The Djinn Waits a Hundred Years by Shubnum Khan
This novel takes place in a ruined mansion on the coast in Durban, South Africa. The main character is a teenage girl, Sana Malek. In 2014, she and her father Bilal move from an inland farm to live in a small apartment in this large house, Akbar Manzil. Akbar Manzil was built over a hundred years earlier, and was abandoned a few years later. The house was used for apartments once before, but abandoned again. Now a strange set of misfits live there. The owner is an old man they call Doctor. He has lived other places, but eventually found himself back in the town he was born in. His secrets are kept close until events and Sana's actions bring him to reveal them. A older thin woman named Razia Bibi seems at odds with her upstairs neighbour and complains a lot. Her neighbour, Fancy, a small woman has a bird named Mr. Patel that she sometimes brings into the hall so he can get more sunshine from the window there. Pinky was hired to clean the house, but eventually became overwhelmed at the task and stopped. She lives in a small room off the main kitchen, where she watches Bollywood movies. Zuleikha is more reclusive, leaving her former fame behind as she ages. As Sana learns about them she records their stories in her notebook, particularly when they talk of love.
Sana is a quiet girl. Her mother died four years ago, and her twin sister died when they were babies. But her sister has haunted and tormented her for years, Sana is obsessed with the idea of love after seeing a couple kiss at a wedding, and she has searched since to discover how love affects the shape of things. She is curious about her new home and explores the house, venturing into distant hallways, and finding a floor in one wing where the hallway is filled with discarded items, from furniture to boxes of odds and ends. As she looks through these things, venturing further in, she finds a locked door, and begins to wonder what is beyond it. She also explores the garden behind the house, which is filled with cages, many of them broken and odd assortments of bones. . The garden has mostly gone wild, but Fancy gardens in the evenings, and Sana begins to spend time bringing it back to order as well. When Sana finds the room behind the locked door, she becomes obsessed with the woman who lived there, Meena, and reads her words, wanting to know her story.
We are introduced to the djinn of the title in the first chapter. It is 1932 and the djinn is weeping, hiding away deep in the house. When he hears things happening beyond his retreat, he wanders out, but sees only a mess of abandoned items, trunks and clothes. Outside the house, he looks up at it and wails. We gradually discover what he is grieving and this also leads us to the story of the house and its sad fate.

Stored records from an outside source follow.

Researchers measured Fe0.40Mn0.55Al0.05 (Fm-3m, powder, fcc, disordered alloy) and found that its magnetic order is antiferromagnetic.

Researchers measured Tb (bulk) and found that its magnetic order is ferromagnetic.

Researchers measured Nd0.5Sr0.5MnO3 (CE-type, charge-ordered low-temperature state) and found that its magnetic order is antiferromagnetic.

When La0.7Ca0.175Sr0.125MnO3 (film) is measured, the magnetic order is ferromagnetic.

When HoAu2 (I4/mmm, polycrystal, MoSi2 type) is measured, the magnetic order is antiferromagnetic.

When Co82Zr6Mo12 is measured, the magnetic order is ferromagnetic.

When CuCrO2 is measured, the magnetic order is antiferromagnetic.

Researchers measured LaSrFeO4 (K2NiF4 type) and found that its magnetic order is antiferromagnetic.

When KNiF3 (perovskite, G-type) is measured, the magnetic order is antiferromagnetic.

When CePtSi3 (I4mm, BaNiSn3 type) is measured, the magnetic order is antiferromagnetic.

Researchers measured Y2.66Gd0.34Fe4.19Al0.67Mn0.09O12 (Ia-3d, ceramic, garnet) and found that its magnetic order is ferrimagnetic.

When DyMo6S8 (Chevrel) is measured, the magnetic order is antiferromagnetic.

Measured properties

composition, source, resistivity [μΩ cm]
"Pb (ideal, residual resistivity subtracted, 295 K)", measured, 21
VAl3, measured, 71
"Mg (at normal temperature, along a)", measured, 4.53
Fe (99.95 wt% Fe), measured, 10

Values from experiment

Ti (373 K) | experimental | thermal conductivity 0.21 W/(cm K)
Ta (700 K) | experimental | thermal conductivity 0.59 W/(cm K)
B (polycrystal, β-rhombohedral, recommended value, high purity, 100 K) | experimental | thermal conductivity 1.9 W/(cm K)
KH2PO4 (286.4 K) | experimental | thermal conductivity 0.0148 W/(cm K)
Si (doped, resistivity 0.0020 ohm cm) | experimental | thermal conductivity 1.133 W/(cm K)
HgSe (F-43m, sphalerite, 300 K) | experimental | thermal conductivity 0.017 W/(cm K)
C (Fd-3m, diamond, Type IIa, electrically insulating, 200 K) | experimental | thermal conductivity 43 W/(cm K)
Mo (at least 99.9% pure, 800 K) | experimental | thermal conductivity 1.18 W/(cm K)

[experimental] ScBO3 (R-3c, powder, along c): Linear compressibility of the hexagonal c axis under hydrostatic pressure, -(1/c)(dc/dP) at ambient pressure, from a Murnaghan fit over 0-18.1 GPa; positive means the axis shortens as pressure rises: value = 3.6 10^-3 GPa^-1
[experimental] LiLa2RuO6 (P21/c, powder, (P21/n setting): Linear compressibility of the c axis (P21/n setting) of La2LiRuO6 under hydrostatic pressure, not biaxial strain: -(1/c)(dc/dP), positive meaning the axis shortens as pressure rises: value = 3.98 10^-3 GPa^-1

Table 2. Band gap of some solids
Material	E_g (eV)
Pb7Sb8S19	1.4
CaMo6S8	0
Cu2SrGeS4	2.8
AgSb0.3Bi2.7S5	0.6
MgYb2S4	2.5
C2H8CdI2N4S2	3.83
EuCu2SiS4	2.36
silver(I) sulfite (Ag2SO3)	3.31
Cu2CdSiS4	2.45
zirconium trisulfide (ZrS3)	2.1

Laboratory data

Researchers measured NaSb (P21/c) and found that its melting point is 738 K.

When NbB2 (P6/mmm) is measured, the melting point is 3323 K.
{"formula": "GaAs0.6P0.4 (direct, approximate value)", "source": "experimental", "band gap [eV]": 1.9}
{"formula": "AlN (P63mc, film, wurtzite, epitaxial, pulsed laser deposited)", "source": "experimental", "band gap [eV]": 6.1}
{"formula": "PbSe (halite, 0 K)", "source": "experimental", "band gap [eV]": 0.14}
{"formula": "Si (low temperature band edge)", "source": "experimental", "band gap [eV]": 1.17}
{"formula": "NiO (charge-transfer gap from combined photoemission and inverse photoemission, XPS and BIS)", "source": "experimental", "band gap [eV]": 4.3}
{"formula": "In2S3 (film, 30 nm buffer layer in solar cell)", "source": "experimental", "band gap [eV]": 2.7}
{"formula": "CdSe (P63mc, wurtzite)", "source": "experimental", "band gap [eV]": 1.8}
{"formula": "GaAs (direct, 300 K)", "source": "experimental", "band gap [eV]": 1.42}
{"formula": "Si (300 K)", "source": "experimental", "band gap [eV]": 1.12}
{"formula": "Sm2Ti2S2O5 (approximate value)", "source": "experimental", "band gap [eV]": 2.0}
{"formula": "Na2W4O13", "source": "experimental", "band gap [eV]": 3.1}
{"formula": "BaAl2S4 (cubic)", "source": "experimental", "band gap [eV]": 4.1}
{"formula": "AgNbO3 (approximate)", "source": "experimental", "band gap [eV]": 2.8}
{"formula": "Si (intrinsic, 300 K)", "source": "experimental", "band gap [eV]": 1.11}
{"formula": "LiCl (approximate value)", "source": "experimental", "band gap [eV]": 9.5}
{"formula": "SiC (6H, indirect, 0 K)", "source": "experimental", "band gap [eV]": 2.92}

Values from experiment

[experimental] KNbO3 (at 488 nm, orthorhombic, along a, 298 K): refractive index = 2.3526
[experimental] CsI (8-12 um infrared band): refractive index = 1.74
[experimental] Ni (at 589 nm, bulk sample): refractive index = 1.79
[experimental] SiO2 (quartz, visible range): refractive index = 1.55
[experimental] ZnO (film, at 550 nm): refractive index = 2
[experimental] TiO2 (film, at 650 nm, evaporated layer): refractive index = 2.72
[experimental] SiO2 (amorphous, at 3245 nm, 299 K): refractive index = 1.4135
[experimental] Al2OSiO4 (at 589 nm, β, greatest principal value): refractive index = 1.644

BiBr
Band gap: 0.22 eV

Hg3Bi2S2Cl8
Band gap: 3.26 eV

In the laboratory, Ba0.6K0.4BiO3 (perovskite) shows a superconducting temperature of 30 K.
In the laboratory, CeCoIn5 (at atmospheric pressure) shows a superconducting temperature of 2.2 K.
In the laboratory, Al0.5Nb3Sn0.5 (Pm-3n, A15) shows a superconducting temperature of 16 K.
According to lab measurements, Gd0.8Th0.2FeAsO (1111-type) has a superconducting temperature of 56 K.
According to lab measurements, Hg (solid, average isotopic mass 199.5 amu) has a superconducting temperature of 4.2 K.
According to lab measurements, NdRh4B4 has a superconducting temperature of 5.4 K.
In the laboratory, Tl2Ba2CaCu2O8 (Tl-2212) shows a superconducting temperature of 112 K.
According to lab measurements, NbTi has a superconducting temperature of 10 K.
In the laboratory, Na2KC60 (primitive cubic) shows a superconducting temperature of 2.5 K.
According to lab measurements, Tl2Ba2CuO6 (I4/mmm, nominal oxygen content) has a superconducting temperature of 92 K.
In the laboratory, SmFeAsO0.85 (P4/nmm, ZrCuSiAs type, oxygen-deficient, high-pressure synthesised) shows a superconducting temperature of 55 K.
In the laboratory, Dy0.55Y0.45Ni2B2C shows a superconducting temperature of 4.4 K.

As measured, YI3 (298 K) is found to have a formation enthalpy of -143.2 kcal/mol.
As measured, NH4H2PO2 (298 K) is found to have a formation enthalpy of -180 kcal/mol.
As measured, LiCl (Fm-3m, NaCl type, 298 K) is found to have a formation enthalpy of -97.6 kcal/mol.
RbBr (Fm-3m, NaCl structure, 298 K) was studied experimentally, and its formation enthalpy equals -93.5 kcal/mol.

Experimental results

compound, source, Young's modulus [GPa]
Ti (polycrystal), measured, 128
"AlN (ceramic, sintered)", measured, 308
Be2C (1103 K), measured, 241
"Pt (commercially pure, 298 K)", measured, 171
"BeO (ceramic, 298 K)", measured, 390
"SiO2 (amorphous, silica fibre)", measured, 72
"Si (Fd-3m, diamond cubic, isotropic average)", measured, 166
"TiO2 (purity 99.6%, sample density 4.01 g/cm3, 296 K)", measured, 259
"Al (Fm-3m, fcc)", measured, 66
"Mo (bulk material, 298 K)", measured, 338
Ba, measured, 12
"MgAl2O4 (Fd-3m, ceramic, spinel, grain size 1.5 um, 298 K)", measured, 258
"Si (derived from measured stiffness coefficients, along [110])", measured, 168
"Fe (α, along [100])", measured, 128
As2Se3 (amorphous), measured, 17
TiC (cubic), measured, 400
"SiC (ceramic, pressureless sintered, density 3.15 g/cm3)", measured, 410
Fe80B20 (amorphous), measured, 166
"Si2N2O (ceramic, extrapolated to zero porosity, MgO additive)", measured, 230
"Al2O3 (ceramic, porosity 0-5%, 294 K)", measured, 365
MgO (along [100]), measured, 247
"AlN (whisker, along whisker axis)", measured, 335
"K (quasi-isotropic, 298 K)", measured, 2.2
"Y2O3 (polycrystal, cubic)", measured, 164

Band gap
- AlGe2: 0 eV
- Er(FeGe)2: 0 eV
- Zn2GeO4: 4.68 eV
- Mg0.375Mn0.625GeN2: 2.7 eV
- Tl4GeS4: 2.1 eV
- Ag2SrGeS4: 1.73 eV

{"formula": "Tb2CoMnO6 (double perovskite)", "source": "experimental", "monoclinic angle β [°]": 90.01}
{"formula": "La0.7Tb0.3NbO4 (powder, monoclinic)", "source": "experimental", "monoclinic angle β [°]": 94.103}
{"formula": "Cu5V2O10", "source": "experimental", "monoclinic angle β [°]": 108.09}
{"formula": "SeCl4 (β)", "source": "experimental", "monoclinic angle β [°]": 116.95}
{"formula": "(PbS)1.18(TiS2)2 (monoclinic misfit layer, TiS2 sublattice)", "source": "experimental", "monoclinic angle β [°]": 93.6}
{"formula": "BaSi2O5(H2O)3 (krauskopfite)", "source": "experimental", "monoclinic angle β [°]": 94.5}
{"formula": "Er2S3 (δ)", "source": "experimental", "monoclinic angle β [°]": 98.67}
{"formula": "Na2PbF6 (Na2SnF6 type)", "source": "experimental", "monoclinic angle β [°]": 116.4}
{"formula": "Li4ZrO4 (monoclinic)", "source": "experimental", "monoclinic angle β [°]": 100.25}
{"formula": "Sn8.65Pb0.35Bi4Se15 (monoclinic)", "source": "experimental", "monoclinic angle β [°]": 95.92}
{"formula": "ZnAl2(PO4)2(OH)2(H2O)3 (kleemanite)", "source": "experimental", "monoclinic angle β [°]": 110}
{"formula": "KGaGeS4 (monoclinic, 115 K)", "source": "experimental", "monoclinic angle β [°]": 111.95}
{"formula": "K4Ti3S14 (113 K)", "source": "experimental", "monoclinic angle β [°]": 112.2}
{"formula": "RbAuCl4", "source": "experimental", "monoclinic angle β [°]": 120.05}
{"formula": "MoO3(H2O)0.5 (monoclinic)", "source": "experimental", "monoclinic angle β [°]": 102.4}
{"formula": "LiB5H2O9 (P21/a setting, 293 K)", "source": "experimental", "monoclinic angle β [°]": 91.47}
{"formula": "Ba(IO3)2(H2O)", "source": "experimental", "monoclinic angle β [°]": 92.1}
{"formula": "Na2CO3(H2O)10 (natron)", "source": "experimental", "monoclinic angle β [°]": 121.4}
{"formula": "MgNd2TiO6 (powder, monoclinic perovskite)", "source": "experimental", "monoclinic angle β [°]": 90.01}
{"formula": "MnB4 (monoclinic)", "source": "experimental", "monoclinic angle β [°]": 122.71}
{"formula": "Pb4(SO4)(CO3)2(OH)2 (leadhillite)", "source": "experimental", "monoclinic angle β [°]": 90.5}
{"formula": "Gd(OH)2NO3", "source": "experimental", "monoclinic angle β [°]": 96.95}
{"formula": "Al(OH)3 (gibbsite)", "source": "experimental", "monoclinic angle β [°]": 94.607}
{"formula": "W18O49 (long-term heating in vacuo)", "source": "experimental", "monoclinic angle β [°]": 115.2}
ThPt4Ge12 (polycrystal, filled skutterudite) was studied experimentally, and its superconducting temperature equals 4.62 K.
Nb3Ge (Pm-3n, A15, splat cooled, rather disordered) was studied experimentally, and its superconducting temperature equals 17 K.
YBa2Cu3O7 (untwinned, oxygen content 7-delta) was studied experimentally, and its superconducting temperature equals 90.5 K.
As measured, UBe13 is found to have a superconducting temperature of 0.93 K.
As measured, TaNb2HfZrTi (Im-3m, polycrystal, bcc, spark-plasma-sintered, minor Fe-based impurity phases) is found to have a superconducting temperature of 7.83 K.
As measured, Y0.88Ca0.12Ba2Cu3O6.785 is found to have a superconducting temperature of 83 K.
As measured, Mo0.305U0.695 (Im-3m, γ, A2) is found to have a superconducting temperature of 1.97 K.
Pt0.02U0.98 was studied experimentally, and its superconducting temperature equals 0.87 K.
YBa2Cu3O7 was studied experimentally, and its superconducting temperature equals 92.2 K.
As measured, Nb3Ga (Pm-3n, A15, quenched) is found to have a superconducting temperature of 20.3 K.
As measured, ErRh4B4 (upper transition; re-entrant, normal again below 0.92 K) is found to have a superconducting temperature of 8.5 K.
As measured, Pt2Y (C15) is found to have a superconducting temperature of 1.57 K.
As measured, NbN0.96 (Fm-3m, NaCl type) is found to have a superconducting temperature of 15.6 K.
NbC was studied experimentally, and its superconducting temperature equals 10.1 K.
YBa2Cu3O7 (film, optimum quasi-epitaxial film, 100-500 nm thick) was studied experimentally, and its superconducting temperature equals 90 K.
Bi2Sr2CuO6 (from copper-rich off-stoichiometric melt) was studied experimentally, and its superconducting temperature equals 12 K.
When LiNbO3 (at 633 nm, r222 (r22), clamped, congruent, doped with 1.7 mol% In, 298 K) is measured, the Pockels coefficient is 4.4 pm/V. Researchers measured KNbO3 (orthorhombic perovskite, mm2, r33) and found that its Pockels coefficient is 64 pm/V. When K2Ni2(SO4)3 (langbeinite, r41, unclamped, 453 to 642 nm) is measured, the Pockels coefficient is 1 pm/V. Researchers measured KNbO3 (at 632.8 nm, r131, clamped) and found that its Pockels coefficient is 27.8 pm/V. When NH4H2AsO4 (largest reported component) is measured, the Pockels coefficient is 9.2 pm/V. Researchers measured LiNbO3 (at 633 nm, r22, high frequency (clamped)) and found that its Pockels coefficient is 3.4 pm/V. When KH2PO4 (at 633 nm, r63, clamped) is measured, the Pockels coefficient is 8.8 pm/V. When LiNbO3 (at 633 nm, r51, unclamped) is measured, the Pockels coefficient is 32.6 pm/V.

The writing here is lovely, drawing you into the story, as it uses the foreign words of its characters to add to the atmosphere. The djinn is interesting, a creature that moves about, obsessed with a past tragedy. The story as it gradually reveals itself is one of love and pain, one of moments of happiness and of great sadness. The setting of the house and its garden come to life for the reader, even in its abandoned rooms.